TRY IT -
After the line containing "compound, symmetry, case, functional, remark, result", write nothing more; before it, reproduce every line of the material below exactly, starting with the first.

*** Block opens ***

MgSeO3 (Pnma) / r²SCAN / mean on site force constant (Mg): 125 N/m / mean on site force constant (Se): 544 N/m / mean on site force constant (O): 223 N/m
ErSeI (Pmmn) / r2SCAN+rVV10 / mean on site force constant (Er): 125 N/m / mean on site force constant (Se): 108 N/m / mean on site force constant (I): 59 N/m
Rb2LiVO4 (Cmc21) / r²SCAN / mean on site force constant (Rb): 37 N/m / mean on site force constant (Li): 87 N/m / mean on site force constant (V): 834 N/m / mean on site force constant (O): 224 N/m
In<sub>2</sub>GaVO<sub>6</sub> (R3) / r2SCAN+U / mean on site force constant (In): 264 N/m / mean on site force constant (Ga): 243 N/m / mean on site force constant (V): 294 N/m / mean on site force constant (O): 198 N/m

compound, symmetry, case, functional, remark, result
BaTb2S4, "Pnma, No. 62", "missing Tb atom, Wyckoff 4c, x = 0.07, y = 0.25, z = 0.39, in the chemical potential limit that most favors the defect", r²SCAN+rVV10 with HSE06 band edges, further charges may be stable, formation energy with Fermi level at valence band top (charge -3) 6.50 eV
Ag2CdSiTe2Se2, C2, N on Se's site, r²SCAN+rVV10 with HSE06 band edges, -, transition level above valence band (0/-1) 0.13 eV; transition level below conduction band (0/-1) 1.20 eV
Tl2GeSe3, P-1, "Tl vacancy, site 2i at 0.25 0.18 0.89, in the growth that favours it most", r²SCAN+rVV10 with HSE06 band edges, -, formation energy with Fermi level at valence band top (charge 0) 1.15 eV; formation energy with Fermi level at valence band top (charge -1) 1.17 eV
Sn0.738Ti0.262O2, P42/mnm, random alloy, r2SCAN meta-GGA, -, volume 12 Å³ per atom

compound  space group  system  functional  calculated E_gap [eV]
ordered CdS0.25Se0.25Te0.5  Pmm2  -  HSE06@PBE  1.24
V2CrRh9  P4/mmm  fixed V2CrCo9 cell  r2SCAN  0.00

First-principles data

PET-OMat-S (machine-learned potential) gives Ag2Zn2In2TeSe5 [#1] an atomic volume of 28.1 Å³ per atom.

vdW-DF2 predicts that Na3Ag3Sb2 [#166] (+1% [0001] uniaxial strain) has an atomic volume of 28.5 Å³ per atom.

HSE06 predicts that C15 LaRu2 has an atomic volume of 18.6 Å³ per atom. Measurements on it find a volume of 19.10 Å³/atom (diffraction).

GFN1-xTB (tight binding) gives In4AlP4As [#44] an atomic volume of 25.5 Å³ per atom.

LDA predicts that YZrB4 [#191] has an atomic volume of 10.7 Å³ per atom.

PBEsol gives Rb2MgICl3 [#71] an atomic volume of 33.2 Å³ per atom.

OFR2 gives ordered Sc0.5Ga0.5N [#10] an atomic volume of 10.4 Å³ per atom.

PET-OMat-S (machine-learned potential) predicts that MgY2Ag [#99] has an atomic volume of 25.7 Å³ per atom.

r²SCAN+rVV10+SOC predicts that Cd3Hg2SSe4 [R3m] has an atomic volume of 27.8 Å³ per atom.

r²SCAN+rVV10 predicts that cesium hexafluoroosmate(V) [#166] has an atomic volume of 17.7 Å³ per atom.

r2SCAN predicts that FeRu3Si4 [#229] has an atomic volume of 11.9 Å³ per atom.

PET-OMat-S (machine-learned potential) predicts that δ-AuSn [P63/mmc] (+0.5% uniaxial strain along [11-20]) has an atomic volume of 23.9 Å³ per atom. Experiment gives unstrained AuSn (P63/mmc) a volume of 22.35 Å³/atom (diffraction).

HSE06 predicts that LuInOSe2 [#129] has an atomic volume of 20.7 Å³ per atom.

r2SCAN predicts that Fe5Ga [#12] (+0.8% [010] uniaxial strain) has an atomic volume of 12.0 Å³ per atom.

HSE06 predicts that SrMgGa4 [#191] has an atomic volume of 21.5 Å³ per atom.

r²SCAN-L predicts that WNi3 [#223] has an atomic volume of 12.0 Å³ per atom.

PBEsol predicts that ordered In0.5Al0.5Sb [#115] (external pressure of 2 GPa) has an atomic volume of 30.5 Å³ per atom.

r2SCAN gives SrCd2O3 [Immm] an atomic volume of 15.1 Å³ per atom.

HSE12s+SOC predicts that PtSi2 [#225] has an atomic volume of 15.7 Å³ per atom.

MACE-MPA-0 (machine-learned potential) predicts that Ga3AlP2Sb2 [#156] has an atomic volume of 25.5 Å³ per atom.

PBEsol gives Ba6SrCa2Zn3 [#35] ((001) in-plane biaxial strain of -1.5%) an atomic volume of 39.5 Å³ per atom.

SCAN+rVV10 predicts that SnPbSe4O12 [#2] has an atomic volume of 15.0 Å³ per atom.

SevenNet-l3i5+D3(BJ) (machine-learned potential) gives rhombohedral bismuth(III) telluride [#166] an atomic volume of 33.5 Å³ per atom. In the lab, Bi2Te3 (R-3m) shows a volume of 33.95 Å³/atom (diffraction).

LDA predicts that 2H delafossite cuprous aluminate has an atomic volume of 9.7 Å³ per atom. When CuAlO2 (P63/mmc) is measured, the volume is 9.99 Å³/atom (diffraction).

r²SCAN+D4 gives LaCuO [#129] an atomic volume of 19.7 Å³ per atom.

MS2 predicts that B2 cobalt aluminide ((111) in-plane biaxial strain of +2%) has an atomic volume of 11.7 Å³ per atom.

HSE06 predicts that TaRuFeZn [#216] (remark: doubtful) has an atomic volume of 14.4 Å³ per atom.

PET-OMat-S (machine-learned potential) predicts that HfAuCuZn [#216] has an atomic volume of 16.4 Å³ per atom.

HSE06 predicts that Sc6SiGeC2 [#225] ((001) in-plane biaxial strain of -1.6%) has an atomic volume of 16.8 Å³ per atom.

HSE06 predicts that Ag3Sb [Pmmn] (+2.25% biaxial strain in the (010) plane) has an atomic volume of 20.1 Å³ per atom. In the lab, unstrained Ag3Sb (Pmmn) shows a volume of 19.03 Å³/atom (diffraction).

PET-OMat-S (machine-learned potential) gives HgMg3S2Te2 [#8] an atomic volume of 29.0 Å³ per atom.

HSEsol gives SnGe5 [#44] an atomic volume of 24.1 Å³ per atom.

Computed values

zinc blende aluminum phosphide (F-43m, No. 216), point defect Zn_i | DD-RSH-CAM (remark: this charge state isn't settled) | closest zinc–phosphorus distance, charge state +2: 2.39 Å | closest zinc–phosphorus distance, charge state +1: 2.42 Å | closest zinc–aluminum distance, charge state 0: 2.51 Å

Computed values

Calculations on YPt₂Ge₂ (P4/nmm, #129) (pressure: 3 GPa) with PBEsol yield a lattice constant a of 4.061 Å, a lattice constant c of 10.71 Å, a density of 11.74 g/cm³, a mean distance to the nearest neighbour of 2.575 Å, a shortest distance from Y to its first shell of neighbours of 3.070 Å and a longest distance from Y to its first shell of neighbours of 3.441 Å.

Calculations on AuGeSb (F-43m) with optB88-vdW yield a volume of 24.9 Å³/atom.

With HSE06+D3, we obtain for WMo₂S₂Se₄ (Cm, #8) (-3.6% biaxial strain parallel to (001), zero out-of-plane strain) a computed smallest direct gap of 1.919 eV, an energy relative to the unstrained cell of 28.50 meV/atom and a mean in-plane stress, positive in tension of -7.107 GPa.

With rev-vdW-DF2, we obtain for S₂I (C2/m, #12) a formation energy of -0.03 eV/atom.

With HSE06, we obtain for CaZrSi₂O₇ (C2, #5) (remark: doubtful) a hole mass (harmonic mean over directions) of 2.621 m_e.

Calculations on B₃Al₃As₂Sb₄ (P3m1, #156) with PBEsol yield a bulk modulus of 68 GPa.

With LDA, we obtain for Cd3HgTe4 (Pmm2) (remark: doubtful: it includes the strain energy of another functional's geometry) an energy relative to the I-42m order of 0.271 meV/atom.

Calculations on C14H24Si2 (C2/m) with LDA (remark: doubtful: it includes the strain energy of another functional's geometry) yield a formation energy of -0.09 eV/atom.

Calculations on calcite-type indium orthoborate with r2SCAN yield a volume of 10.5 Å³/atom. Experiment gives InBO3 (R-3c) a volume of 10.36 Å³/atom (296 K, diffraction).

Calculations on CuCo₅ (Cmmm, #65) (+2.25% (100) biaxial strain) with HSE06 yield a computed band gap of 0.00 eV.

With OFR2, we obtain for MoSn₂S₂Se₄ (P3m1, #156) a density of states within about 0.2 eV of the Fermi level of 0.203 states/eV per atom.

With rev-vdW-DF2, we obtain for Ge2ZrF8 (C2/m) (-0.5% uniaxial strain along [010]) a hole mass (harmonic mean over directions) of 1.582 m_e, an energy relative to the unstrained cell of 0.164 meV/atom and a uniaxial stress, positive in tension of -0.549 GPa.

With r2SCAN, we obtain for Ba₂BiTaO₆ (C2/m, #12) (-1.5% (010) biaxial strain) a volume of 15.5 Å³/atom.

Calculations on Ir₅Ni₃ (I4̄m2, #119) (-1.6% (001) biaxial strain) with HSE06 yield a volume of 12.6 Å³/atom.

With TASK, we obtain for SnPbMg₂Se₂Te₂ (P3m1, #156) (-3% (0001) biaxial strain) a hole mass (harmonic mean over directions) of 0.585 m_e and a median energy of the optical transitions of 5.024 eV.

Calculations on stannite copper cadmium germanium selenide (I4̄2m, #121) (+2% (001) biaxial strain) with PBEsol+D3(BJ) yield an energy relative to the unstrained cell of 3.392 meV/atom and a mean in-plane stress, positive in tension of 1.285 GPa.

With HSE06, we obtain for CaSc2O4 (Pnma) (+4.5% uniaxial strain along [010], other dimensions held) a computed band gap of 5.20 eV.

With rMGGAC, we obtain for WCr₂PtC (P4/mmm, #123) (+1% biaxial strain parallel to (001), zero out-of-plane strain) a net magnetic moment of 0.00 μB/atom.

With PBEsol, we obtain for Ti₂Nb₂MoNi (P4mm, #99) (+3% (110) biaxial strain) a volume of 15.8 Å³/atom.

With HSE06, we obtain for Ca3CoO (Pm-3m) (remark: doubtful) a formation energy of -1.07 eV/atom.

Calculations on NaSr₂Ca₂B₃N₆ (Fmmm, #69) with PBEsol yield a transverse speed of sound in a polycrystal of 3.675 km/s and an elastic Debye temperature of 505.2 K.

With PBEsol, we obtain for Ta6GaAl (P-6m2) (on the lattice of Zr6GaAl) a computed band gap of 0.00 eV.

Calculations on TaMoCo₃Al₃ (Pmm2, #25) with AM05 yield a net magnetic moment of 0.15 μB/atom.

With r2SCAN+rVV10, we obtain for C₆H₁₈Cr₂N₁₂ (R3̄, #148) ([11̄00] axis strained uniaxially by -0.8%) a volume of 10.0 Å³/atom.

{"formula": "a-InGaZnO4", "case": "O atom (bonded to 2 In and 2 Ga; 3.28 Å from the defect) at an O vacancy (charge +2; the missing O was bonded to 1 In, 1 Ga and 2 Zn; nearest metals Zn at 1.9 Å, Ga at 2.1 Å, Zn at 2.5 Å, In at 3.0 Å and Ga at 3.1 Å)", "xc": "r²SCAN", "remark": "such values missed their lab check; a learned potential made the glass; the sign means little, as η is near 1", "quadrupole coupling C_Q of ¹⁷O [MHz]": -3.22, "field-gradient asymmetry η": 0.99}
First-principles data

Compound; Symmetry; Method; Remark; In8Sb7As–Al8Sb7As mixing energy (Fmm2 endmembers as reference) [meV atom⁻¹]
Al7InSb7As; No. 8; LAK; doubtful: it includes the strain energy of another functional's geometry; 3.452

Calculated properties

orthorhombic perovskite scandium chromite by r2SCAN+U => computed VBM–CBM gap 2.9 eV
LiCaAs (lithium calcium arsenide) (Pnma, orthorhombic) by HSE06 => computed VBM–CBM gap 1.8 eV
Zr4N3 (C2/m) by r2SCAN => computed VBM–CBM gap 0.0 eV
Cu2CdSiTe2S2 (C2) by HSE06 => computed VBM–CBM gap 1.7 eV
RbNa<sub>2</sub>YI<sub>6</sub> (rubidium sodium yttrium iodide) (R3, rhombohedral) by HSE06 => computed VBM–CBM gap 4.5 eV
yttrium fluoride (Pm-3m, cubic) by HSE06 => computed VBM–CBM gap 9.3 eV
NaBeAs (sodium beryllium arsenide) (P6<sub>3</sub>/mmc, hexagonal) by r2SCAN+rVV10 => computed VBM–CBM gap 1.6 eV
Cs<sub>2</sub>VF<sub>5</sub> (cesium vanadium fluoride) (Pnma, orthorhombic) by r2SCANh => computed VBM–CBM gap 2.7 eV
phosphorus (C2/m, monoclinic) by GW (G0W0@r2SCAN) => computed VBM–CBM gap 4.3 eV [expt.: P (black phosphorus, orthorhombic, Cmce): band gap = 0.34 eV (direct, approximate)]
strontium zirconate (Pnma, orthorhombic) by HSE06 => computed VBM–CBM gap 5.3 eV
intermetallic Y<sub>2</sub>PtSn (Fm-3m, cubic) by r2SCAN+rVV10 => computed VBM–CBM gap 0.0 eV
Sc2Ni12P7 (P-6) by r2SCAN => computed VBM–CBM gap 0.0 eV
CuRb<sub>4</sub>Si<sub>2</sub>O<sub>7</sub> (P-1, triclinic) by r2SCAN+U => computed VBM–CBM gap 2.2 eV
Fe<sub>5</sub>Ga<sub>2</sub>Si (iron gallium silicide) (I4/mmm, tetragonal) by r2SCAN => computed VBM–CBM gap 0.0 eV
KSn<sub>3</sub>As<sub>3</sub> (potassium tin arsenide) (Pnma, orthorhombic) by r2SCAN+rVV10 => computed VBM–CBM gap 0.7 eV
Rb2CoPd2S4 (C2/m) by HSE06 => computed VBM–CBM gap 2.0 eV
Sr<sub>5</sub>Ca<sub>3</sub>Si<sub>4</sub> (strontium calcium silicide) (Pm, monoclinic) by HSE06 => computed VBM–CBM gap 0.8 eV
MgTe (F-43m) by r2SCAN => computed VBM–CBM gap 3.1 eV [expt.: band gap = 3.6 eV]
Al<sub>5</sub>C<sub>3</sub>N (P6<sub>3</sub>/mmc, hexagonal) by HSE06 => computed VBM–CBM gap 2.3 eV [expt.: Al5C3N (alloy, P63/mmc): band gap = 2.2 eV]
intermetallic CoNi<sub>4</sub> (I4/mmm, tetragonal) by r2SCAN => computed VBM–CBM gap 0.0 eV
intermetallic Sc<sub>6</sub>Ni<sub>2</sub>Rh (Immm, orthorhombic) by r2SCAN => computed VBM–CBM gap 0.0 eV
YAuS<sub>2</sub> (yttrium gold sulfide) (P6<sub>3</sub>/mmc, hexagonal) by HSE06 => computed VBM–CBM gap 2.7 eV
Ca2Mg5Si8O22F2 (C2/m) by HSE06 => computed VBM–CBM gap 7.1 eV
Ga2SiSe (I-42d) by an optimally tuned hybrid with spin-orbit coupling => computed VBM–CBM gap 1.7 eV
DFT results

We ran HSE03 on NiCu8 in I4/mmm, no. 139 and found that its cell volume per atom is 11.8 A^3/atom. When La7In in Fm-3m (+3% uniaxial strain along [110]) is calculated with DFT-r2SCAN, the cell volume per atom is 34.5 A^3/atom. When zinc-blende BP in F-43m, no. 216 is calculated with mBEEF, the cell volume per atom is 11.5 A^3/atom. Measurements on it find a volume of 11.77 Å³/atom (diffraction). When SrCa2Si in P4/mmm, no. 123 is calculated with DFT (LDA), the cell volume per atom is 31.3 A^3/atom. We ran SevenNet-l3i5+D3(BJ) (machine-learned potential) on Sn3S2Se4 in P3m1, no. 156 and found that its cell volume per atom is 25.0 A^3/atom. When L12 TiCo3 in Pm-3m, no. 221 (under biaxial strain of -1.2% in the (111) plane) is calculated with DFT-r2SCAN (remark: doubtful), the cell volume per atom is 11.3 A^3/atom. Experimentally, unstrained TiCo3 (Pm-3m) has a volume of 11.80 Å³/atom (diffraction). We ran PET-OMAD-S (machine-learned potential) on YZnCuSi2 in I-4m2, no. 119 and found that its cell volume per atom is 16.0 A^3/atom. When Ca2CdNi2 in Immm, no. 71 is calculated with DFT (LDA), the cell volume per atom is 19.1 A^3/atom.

*** Block closes ***

PROBLEM SOLUTION -
MgSeO3 (Pnma) / r²SCAN / mean on site force constant (Mg): 125 N/m / mean on site force constant (Se): 544 N/m / mean on site force constant (O): 223 N/m
ErSeI (Pmmn) / r2SCAN+rVV10 / mean on site force constant (Er): 125 N/m / mean on site force constant (Se): 108 N/m / mean on site force constant (I): 59 N/m
Rb2LiVO4 (Cmc21) / r²SCAN / mean on site force constant (Rb): 37 N/m / mean on site force constant (Li): 87 N/m / mean on site force constant (V): 834 N/m / mean on site force constant (O): 224 N/m
In<sub>2</sub>GaVO<sub>6</sub> (R3) / r2SCAN+U / mean on site force constant (In): 264 N/m / mean on site force constant (Ga): 243 N/m / mean on site force constant (V): 294 N/m / mean on site force constant (O): 198 N/m

compound, symmetry, case, functional, remark, result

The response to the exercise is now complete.